Is there a better way to have a check be resolved / deleted if the TTL expires?

  1. What have you already tried? Please include links to gists and/or code blocks (if relatively small)
  • Adding a 5 second sleep between the DELETE to the /events & /results api call in the delete_check_result handler. This led to alerts not being resolved properly, we got a large number of UNKNOWN alerts like Last check execution was xxx seconds ago
  • Adding an ok severity the email handler. We starting getting alerts for OK status from another extension we have running
  1. Tell us about your setup, this should include OS, version of Sensu, version of Sensu components (redis, rabbitmq), plugin versions (if applicable), anything special about your setup such as an airgapped network or strict ACLs
    CentOS 7
    Sensu 1.7.0
    rabbitmq-server 3.6.2-1
    redis 2.8.19-2

  2. Is there a Github issue related to your issue? No

  3. Is there anything else that can help us effectively help you?

Hey!
I think you may be right, that does appear to be a race due to the fact that handlers are run in parallel in a non-deterministic order before making a request for a copy of the event.

My best advice to you is to see if you can reconstruct your handler logic so that all conditional actions are done inside of a single handler instead of running two handlers. It might be as simple as writing a small shell script to conditionally choose which handler commands to run…and run that bash script as the handler command.

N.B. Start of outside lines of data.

crystal & functional & remark & barrier height Φ$_{Bn}$ [eV] \\
\hline
ML SnS/Bi(01$\bar{1}$2) interface & ML-r2SCAN+rVV10 with HSE06 band edges & this method failed a lab check & 1.01 \\
monolayer PtS2 on Mg(10-10) & ML-r2SCAN+rVV10 with HSE06 band edges & this method failed a lab check & 1.13 \\
monolayer Bi2Te3 on Ru(10-11) & ML-r2SCAN+rVV10 with HSE06 band edges & this method failed a lab check & -0.60 \\
monolayer MoTe2 on Rh(111) & ML-r2SCAN+rVV10 with HSE06 band edges & this method failed a lab check & 0.81 \\
monolayer GaTe on Pb(111) & ML-r2SCAN+rVV10 with HSE06 band edges & this method failed a lab check & 0.44 \\
ML arsenene/Cu(110) interface & ML-r2SCAN+rVV10 with HSE06 band edges & this method failed a lab check & 0.64 \\
ML MoTe$_2$/Mo(110) interface & ML-r2SCAN+rVV10 with HSE06 band edges & this method failed a lab check & 0.65 \\
ML PtSe$_2$/Cr(100) interface & ML-r2SCAN+rVV10 with HSE06 band edges & this method failed a lab check & 1.59 \\
monolayer GeSe on Sn(101) & ML-r2SCAN+rVV10 with HSE06 band edges & this method failed a lab check & 0.93 \\
ML WS$_2$/NbSe$_2$ interface & ML-r2SCAN+rVV10 with HSE06 band edges & this method failed a lab check & 1.75 \\
ML GeS/TiN(110) interface & ML-r2SCAN+rVV10 with HSE06 band edges & this method failed a lab check & 1.23 \\
monolayer PtS2 on VTe2 & ML-r2SCAN+rVV10 with HSE06 band edges & this method failed a lab check & 0.74 \\
ML BiOCl/Au(100) interface & ML-r2SCAN+rVV10 with HSE06 band edges & this method failed a lab check & 0.00 \\
ML BiOCl/Rh(110) interface & ML-r2SCAN+rVV10 with HSE06 band edges & this method failed a lab check & -0.22 \\
monolayer antimonene on Ti(0001) & ML-r2SCAN+rVV10 with HSE06 band edges & this method failed a lab check & 0.84 \\
ML WSe$_2$/NiSi$_2$(110) interface & ML-r2SCAN+rVV10 with HSE06 band edges & this method failed a lab check & 1.22 \\
ML GaTe/TiS$_2$ interface & ML-r2SCAN+rVV10 with HSE06 band edges & this method failed a lab check & 1.81 \\
ML TiS$_3$/ZrSiSe interface & ML-r2SCAN+rVV10 with HSE06 band edges & this method failed a lab check & 0.35 \\
monolayer SnSe2 on TiS2 & ML-r2SCAN+rVV10 with HSE06 band edges & this method failed a lab check & 0.75 \\
monolayer α-In2Se3 (tetrahedral In down) on Ni(111) & ML-r2SCAN+rVV10 with HSE06 band edges & this method failed a lab check & 0.25 \\
monolayer GaTe on VN(100) & ML-r2SCAN+rVV10 with HSE06 band edges & this method failed a lab check & 0.41 \\
ML GeSe/Ta$_2$Se interface & ML-r2SCAN+rVV10 with HSE06 band edges & this method failed a lab check & 0.68 \\
ML α-In$_2$Se$_3$ (tetrahedral In down)/WSi$_2$(110) interface & ML-r2SCAN+rVV10 with HSE06 band edges & this method failed a lab check & 0.15 \\
ML SnS$_2$/PtTe interface & ML-r2SCAN+rVV10 with HSE06 band edges & this method failed a lab check & 0.26 \\
ML BiOBr/Sb(0001) interface & ML-r2SCAN+rVV10 with HSE06 band edges & this method failed a lab check & -0.19 \\
monolayer MoS2 on Hf(0001) & ML-r2SCAN+rVV10 with HSE06 band edges & this method failed a lab check & 0.88 \\
monolayer GaSe on Fe(110) & ML-r2SCAN+rVV10 with HSE06 band edges & this method failed a lab check & 0.85 \\
ML MoS$_2$/TaS$_2$ interface & ML-r2SCAN+rVV10 with HSE06 band edges & this method failed a lab check & 1.71 \\
ML BiOBr/CuZn(110) interface & ML-r2SCAN+rVV10 with HSE06 band edges & this method failed a lab check & -0.25 \\
ML GaTe/NiTe$_2$ interface & ML-r2SCAN+rVV10 with HSE06 band edges & this method failed a lab check & 0.92 \\
monolayer GaS on Ti(10-11) & ML-r2SCAN+rVV10 with HSE06 band edges & this method failed a lab check & 1.70 \\
ML PdSe$_2$/Ru(0001) interface & ML-r2SCAN+rVV10 with HSE06 band edges & this method failed a lab check & 1.07 \\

Also… my current understanding is that this issue is fixed in the design of Sensu Go.

In Sensu Go all handlers associated with a check are given the same copy of the event. So even though they are run in parallel, they are all given a copy of the same input event to start with.

Thanks for the response.

I wound up putting a 3 second sleep back into our delete_check_result handler between the DELETE calls to /events & /results API. This seemed to allow time for the default handler to sent a resolve before the event is deleted.

I had previously tried this but wound up getting a bunch of UNKNOWN alerts. That seemed to be caused by unrelated infrastructure problems, and some custom code we use to dynamically generate checks.

This will get us by for now, we are working on moving to sensu go. Thanks again!